Rochester Castle wall restoration almost completeStone masons will put the finishing touches to the complex restoration work of a weather-damaged section of Rochester Castle’s curtain wall next week.

The experienced craftsmen have painstakingly repaired the 24m section of retaining wall, which collapsed in March after a deluge of heavy rain led to ground movement.

Emergency shoring works were carried out to limit further short-term damage to the wall – not part of the original Roman or medieval walls – and ensure the adjoining historic walls were not disturbed.

Structural engineers and English Heritage were then called in to install a concrete base slab and a reinforced concrete wall, before giving the entire new section a rag stone face, in-keeping with the existing wall.

The final pieces of thin Kentish stone, taken from the fallen wall, will be put into place from 1pm on Wednesday, October 13.

English Heritage’s Roy Porter said: “We have been working hard to find the best way to solve this complex problem.

“There were two primary objectives. First we needed to ensure that there was no further ground disturbance that might put at risk the castle’s medieval curtain wall.

“Second, we had to design a solution that not only performed an important engineering role but also harmonised with the setting and character of the castle.

“We have sought to create a new structure which is up to the job of retaining the ground beneath the curtain wall without harming the heritage values of Rochester Castle.”

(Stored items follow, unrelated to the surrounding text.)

Calculated properties

At the DFT-PBEsol level, an atomically thin sheet of HfTiS<sub>2</sub>Se<sub>2</sub> [P2/m] (1-layer slab) (remark: doubtful) shows a DOS within ~0.2 eV of E<sub>F</sub> of 0.116 states/eV per atom.
At the DFT-PBE level, Cs2SnI6 [Fm-3m] shows a lattice parameter along the a axis of 12.04 Å. In experiments on it, a = 11.653 Å (powder, diffraction).
At the MACE-MPA-0 (machine-learned potential) level, Ge substituting for Si (next to 4 Mo, 2 Si and 4 W) in W2Mo3Si3 [C2/c] (1 in 12) shows a substitution energy of 1.15 eV.
According to optB88-vdW, a v<sub>Br</sub> (q = 0) center in VBrCl [Cm] (36-atom supercell, elemental reference states) (remark: doubtful: it includes the strain energy of another functional's geometry) has an E<sub>form</sub> of 3.96 eV.
At the DFT-PBEsol level, an In<sub>Si</sub> center (site 2 of 2) in HfZrSi<sub>2</sub>O<sub>8</sub> [I-4m2] (sublattice concentration 1/6) (remark: doubtful: the moment doesn't fit the electron count, so bands are partly filled on this k-mesh) shows a calculated maximum bandgap in the neighbourhood of the Fermi energy of 4.475 eV and a calculated energy separation between the highest filled and lowest empty states of 0.000 eV.
At the EAM (force field) level, the (001) facet of Ni<sub>3</sub>Al<sub>4</sub> [C2/m] (t<sub>film</sub> = 9.1 Å) shows a γ<sub>surf</sub> of 1.64 J/m².
According to rev-vdW-DF2, a W<sub>Se</sub> (q = 0) center in ordered WS<sub>1.5</sub>Se<sub>0.5</sub> [P3m1] (24-atom simulation cell) has a total spin moment per cell of 2.001 μ_B and a largest atomic spin magnetic moment of 1.235 μ_B.
According to PBE+D3, the (11-20) facet of ordered Sn<sub>0.25</sub>Si<sub>0.25</sub>Ge<sub>0.5</sub> [R3m] (8.2 Å film with H-terminated surfaces) has an ionization potential of 4.53 eV.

Calculated properties

MgCdZn2O4 in P-42m; evGW0@r²SCAN; computed smallest direct gap: 2.541 eV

Medway Council’s community services chief Howard Doe added: “We have been working closely with English Heritage to assess the best way to protect the castle’s medieval walls, which thankfully, were not affected by the collapse.

“Rochester Castle is one of Medway’s real gems and a vital part of the area’s heritage. This conservation project has been a priority for both the council and English Heritage and it is great to see this iconic monument restored for residents and visitors alike to enjoy.”